## WORK REQUEST
Look through the data and write out every line with the word "atoms" in it.

Data records
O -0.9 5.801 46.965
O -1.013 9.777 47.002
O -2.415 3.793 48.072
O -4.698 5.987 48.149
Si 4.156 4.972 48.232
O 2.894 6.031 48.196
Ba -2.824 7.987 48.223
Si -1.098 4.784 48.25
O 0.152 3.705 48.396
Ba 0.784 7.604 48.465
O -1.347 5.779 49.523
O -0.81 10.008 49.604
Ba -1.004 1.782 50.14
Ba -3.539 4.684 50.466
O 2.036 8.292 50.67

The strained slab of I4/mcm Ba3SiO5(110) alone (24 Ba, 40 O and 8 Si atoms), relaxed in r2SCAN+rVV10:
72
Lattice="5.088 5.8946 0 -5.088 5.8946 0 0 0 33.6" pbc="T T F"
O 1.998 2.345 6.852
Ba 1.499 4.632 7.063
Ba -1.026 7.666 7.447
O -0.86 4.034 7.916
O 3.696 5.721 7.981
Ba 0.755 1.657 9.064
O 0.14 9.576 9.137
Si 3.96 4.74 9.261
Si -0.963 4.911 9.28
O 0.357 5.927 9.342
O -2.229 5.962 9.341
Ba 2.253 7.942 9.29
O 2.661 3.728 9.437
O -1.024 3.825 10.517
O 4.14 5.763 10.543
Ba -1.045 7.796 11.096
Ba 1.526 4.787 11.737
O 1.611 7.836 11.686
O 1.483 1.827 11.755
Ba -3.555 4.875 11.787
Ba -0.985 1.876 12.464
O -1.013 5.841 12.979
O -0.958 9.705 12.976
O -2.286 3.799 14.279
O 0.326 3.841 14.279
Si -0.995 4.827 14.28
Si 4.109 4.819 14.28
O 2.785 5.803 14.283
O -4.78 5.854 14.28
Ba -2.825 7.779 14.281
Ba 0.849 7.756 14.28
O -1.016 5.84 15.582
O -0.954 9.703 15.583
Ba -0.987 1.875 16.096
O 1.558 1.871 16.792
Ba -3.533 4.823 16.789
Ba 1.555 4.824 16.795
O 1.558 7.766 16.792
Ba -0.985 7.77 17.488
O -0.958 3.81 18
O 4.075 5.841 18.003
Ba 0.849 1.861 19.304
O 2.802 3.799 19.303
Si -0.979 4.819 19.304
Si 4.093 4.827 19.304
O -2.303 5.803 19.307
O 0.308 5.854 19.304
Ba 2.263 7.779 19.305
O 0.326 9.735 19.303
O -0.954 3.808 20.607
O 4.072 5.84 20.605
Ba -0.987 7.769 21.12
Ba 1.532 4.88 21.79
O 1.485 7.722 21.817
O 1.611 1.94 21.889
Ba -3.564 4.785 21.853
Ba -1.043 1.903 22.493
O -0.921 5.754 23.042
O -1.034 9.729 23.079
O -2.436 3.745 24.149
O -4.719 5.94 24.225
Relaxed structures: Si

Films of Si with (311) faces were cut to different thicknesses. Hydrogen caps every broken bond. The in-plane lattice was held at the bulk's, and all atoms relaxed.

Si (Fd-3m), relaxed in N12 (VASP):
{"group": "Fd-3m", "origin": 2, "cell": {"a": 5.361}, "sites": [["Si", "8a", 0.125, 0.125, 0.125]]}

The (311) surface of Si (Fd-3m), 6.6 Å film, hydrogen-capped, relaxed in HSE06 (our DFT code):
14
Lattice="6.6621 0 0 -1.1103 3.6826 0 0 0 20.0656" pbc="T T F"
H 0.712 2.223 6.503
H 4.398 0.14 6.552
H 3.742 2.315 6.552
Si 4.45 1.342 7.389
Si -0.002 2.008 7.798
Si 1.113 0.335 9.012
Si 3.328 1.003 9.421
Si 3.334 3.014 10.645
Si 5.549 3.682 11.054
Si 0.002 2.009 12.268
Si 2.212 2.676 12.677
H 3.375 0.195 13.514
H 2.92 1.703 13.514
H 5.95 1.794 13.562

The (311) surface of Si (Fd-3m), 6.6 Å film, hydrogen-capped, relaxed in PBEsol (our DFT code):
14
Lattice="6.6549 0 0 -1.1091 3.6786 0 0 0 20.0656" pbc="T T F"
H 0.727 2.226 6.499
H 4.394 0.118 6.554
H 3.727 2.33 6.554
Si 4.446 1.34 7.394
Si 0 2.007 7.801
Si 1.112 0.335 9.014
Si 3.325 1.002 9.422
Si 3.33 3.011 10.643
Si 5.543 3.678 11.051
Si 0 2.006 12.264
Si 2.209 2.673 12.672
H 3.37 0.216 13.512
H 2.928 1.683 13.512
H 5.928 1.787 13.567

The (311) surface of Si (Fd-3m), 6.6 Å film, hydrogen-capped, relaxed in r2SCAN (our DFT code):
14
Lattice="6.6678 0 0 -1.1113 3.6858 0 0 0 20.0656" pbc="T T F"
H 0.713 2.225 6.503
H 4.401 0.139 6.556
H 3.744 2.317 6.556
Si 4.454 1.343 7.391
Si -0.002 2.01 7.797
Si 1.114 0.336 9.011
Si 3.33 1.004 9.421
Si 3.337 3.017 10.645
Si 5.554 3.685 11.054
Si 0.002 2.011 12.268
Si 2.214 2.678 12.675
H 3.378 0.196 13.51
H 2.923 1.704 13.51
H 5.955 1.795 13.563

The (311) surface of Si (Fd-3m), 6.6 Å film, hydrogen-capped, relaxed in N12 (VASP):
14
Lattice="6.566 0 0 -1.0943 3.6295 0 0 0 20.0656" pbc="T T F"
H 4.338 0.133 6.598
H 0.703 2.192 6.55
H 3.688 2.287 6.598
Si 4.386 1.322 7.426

==

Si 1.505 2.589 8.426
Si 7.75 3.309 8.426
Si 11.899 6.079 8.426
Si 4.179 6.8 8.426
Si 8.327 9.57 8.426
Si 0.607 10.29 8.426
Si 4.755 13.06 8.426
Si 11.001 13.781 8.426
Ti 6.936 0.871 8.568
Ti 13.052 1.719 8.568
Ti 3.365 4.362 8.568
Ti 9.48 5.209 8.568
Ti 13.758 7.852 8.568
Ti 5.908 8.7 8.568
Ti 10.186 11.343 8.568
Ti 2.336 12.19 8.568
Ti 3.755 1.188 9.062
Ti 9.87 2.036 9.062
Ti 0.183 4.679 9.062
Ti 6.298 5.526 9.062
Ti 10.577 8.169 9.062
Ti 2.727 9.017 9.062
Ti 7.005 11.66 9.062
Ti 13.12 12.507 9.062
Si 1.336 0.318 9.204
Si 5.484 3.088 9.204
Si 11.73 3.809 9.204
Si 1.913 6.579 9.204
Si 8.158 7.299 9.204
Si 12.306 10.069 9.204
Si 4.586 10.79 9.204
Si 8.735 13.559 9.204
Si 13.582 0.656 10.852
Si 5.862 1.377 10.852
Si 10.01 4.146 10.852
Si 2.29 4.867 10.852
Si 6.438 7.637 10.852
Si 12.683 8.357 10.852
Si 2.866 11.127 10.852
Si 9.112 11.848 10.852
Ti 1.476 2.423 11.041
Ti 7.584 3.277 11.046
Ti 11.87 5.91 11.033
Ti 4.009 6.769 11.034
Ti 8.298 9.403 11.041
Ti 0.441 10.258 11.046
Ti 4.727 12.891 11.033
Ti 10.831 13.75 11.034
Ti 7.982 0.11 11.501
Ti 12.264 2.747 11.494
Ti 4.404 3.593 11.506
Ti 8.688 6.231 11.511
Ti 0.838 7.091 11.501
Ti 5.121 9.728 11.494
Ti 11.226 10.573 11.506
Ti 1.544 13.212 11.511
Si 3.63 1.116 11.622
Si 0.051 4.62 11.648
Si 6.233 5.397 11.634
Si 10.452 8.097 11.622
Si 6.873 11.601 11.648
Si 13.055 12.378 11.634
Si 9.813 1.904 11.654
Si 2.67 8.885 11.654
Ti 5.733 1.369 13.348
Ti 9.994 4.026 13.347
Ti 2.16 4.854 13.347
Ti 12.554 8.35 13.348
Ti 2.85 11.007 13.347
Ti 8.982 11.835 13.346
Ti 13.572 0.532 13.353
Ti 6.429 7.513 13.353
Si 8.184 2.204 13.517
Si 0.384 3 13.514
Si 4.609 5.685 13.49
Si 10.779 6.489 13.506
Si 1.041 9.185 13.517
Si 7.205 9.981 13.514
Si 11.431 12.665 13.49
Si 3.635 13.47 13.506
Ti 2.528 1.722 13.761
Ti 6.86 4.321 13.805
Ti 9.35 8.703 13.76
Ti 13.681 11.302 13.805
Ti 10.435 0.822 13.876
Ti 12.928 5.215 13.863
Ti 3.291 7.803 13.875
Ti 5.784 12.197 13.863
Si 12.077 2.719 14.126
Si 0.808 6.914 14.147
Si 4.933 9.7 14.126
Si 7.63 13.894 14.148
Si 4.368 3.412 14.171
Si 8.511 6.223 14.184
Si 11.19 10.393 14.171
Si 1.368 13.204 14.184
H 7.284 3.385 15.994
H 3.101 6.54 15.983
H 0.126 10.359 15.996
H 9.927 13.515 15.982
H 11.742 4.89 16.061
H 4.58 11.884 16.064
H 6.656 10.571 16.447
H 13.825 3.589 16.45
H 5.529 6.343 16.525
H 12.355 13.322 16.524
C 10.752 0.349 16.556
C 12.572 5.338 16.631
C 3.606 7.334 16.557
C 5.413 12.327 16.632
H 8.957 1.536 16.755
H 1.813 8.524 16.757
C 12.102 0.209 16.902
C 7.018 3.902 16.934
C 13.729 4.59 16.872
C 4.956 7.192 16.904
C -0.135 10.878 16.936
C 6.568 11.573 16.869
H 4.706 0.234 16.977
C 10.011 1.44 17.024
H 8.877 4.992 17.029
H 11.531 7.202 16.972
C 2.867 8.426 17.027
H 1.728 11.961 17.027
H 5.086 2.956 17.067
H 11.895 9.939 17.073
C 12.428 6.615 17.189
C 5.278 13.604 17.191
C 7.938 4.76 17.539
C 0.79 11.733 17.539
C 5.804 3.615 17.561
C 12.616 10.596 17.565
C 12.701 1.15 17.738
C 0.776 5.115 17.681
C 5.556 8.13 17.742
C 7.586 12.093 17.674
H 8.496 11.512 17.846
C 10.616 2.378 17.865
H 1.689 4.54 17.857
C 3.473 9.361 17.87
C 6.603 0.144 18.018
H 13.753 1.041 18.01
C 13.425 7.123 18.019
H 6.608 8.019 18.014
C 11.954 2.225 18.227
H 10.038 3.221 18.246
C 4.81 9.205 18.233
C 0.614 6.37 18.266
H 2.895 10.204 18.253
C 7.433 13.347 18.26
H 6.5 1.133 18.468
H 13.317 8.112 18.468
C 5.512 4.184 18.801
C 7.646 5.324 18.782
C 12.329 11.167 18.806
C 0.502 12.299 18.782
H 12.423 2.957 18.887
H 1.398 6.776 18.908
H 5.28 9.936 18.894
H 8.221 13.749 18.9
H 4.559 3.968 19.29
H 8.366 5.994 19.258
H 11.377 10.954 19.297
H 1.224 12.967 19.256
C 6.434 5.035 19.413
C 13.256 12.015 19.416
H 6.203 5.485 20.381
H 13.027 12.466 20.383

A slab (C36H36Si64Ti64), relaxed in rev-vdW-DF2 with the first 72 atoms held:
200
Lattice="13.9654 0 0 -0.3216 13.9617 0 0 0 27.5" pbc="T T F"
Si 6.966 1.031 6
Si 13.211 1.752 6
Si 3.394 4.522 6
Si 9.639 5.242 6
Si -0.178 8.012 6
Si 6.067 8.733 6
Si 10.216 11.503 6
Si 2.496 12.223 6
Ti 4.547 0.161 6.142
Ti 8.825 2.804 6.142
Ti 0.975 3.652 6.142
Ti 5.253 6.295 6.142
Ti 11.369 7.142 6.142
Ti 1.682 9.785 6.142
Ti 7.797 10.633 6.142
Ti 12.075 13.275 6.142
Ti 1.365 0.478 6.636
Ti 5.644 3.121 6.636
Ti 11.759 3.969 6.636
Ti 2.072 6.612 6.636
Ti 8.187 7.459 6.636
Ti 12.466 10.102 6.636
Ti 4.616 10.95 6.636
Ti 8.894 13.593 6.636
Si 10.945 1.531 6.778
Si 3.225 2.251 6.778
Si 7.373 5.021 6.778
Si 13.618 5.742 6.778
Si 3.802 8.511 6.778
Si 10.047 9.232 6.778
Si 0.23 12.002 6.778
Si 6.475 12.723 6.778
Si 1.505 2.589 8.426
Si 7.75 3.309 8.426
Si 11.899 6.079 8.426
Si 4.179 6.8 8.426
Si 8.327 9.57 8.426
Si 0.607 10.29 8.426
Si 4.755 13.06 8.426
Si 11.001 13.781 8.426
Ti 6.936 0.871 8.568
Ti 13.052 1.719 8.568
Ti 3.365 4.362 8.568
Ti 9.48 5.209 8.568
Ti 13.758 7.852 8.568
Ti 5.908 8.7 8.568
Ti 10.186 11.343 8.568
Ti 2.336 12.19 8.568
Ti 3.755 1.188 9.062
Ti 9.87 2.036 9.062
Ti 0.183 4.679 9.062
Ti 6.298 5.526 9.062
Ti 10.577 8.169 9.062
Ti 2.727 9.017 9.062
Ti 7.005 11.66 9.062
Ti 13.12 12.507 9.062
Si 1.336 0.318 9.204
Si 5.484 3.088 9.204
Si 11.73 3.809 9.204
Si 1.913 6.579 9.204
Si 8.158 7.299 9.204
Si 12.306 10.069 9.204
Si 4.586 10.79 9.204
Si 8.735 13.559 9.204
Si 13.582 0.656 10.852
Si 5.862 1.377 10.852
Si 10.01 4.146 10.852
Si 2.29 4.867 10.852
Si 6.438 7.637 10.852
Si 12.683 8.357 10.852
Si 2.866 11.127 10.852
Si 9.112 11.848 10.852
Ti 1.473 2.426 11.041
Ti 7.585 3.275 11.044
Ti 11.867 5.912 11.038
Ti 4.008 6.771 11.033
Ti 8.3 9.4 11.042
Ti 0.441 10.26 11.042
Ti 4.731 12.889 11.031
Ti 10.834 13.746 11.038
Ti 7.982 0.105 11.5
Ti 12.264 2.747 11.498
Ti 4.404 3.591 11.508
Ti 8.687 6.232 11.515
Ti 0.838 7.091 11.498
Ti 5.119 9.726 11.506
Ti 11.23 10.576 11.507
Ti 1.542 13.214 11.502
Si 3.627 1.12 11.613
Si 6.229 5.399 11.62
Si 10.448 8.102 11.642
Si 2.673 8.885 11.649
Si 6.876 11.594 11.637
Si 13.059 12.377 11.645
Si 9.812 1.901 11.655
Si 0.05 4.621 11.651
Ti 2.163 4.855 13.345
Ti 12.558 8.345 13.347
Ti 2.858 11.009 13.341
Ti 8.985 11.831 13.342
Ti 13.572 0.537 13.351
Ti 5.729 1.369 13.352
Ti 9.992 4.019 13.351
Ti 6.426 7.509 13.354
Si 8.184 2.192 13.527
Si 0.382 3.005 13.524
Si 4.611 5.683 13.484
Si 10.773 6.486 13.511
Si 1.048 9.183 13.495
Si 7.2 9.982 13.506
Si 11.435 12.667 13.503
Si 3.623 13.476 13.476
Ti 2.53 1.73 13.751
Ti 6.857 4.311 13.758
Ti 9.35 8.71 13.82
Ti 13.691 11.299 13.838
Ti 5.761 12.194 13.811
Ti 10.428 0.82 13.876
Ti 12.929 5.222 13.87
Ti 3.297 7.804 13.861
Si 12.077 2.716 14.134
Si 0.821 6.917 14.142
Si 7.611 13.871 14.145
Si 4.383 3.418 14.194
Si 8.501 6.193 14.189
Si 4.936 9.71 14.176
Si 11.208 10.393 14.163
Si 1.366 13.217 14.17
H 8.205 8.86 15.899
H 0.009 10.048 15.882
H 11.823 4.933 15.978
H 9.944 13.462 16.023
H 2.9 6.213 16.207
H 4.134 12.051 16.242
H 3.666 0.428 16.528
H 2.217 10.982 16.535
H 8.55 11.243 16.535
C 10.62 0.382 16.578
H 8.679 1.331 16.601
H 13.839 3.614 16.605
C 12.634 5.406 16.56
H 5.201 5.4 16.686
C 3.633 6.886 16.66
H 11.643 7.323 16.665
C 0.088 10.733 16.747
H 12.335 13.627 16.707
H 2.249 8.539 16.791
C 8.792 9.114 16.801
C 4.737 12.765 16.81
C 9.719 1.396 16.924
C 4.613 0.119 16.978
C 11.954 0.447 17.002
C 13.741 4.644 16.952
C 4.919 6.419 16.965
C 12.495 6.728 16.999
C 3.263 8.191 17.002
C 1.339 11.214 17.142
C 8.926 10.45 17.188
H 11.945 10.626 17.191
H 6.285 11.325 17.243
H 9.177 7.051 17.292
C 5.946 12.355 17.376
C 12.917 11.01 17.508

## SOLUTION TO THE EXERCISE
The strained slab of I4/mcm Ba3SiO5(110) alone (24 Ba, 40 O and 8 Si atoms), relaxed in r2SCAN+rVV10:
Films of Si with (311) faces were cut to different thicknesses. Hydrogen caps every broken bond. The in-plane lattice was held at the bulk's, and all atoms relaxed.
A slab (C36H36Si64Ti64), relaxed in rev-vdW-DF2 with the first 72 atoms held:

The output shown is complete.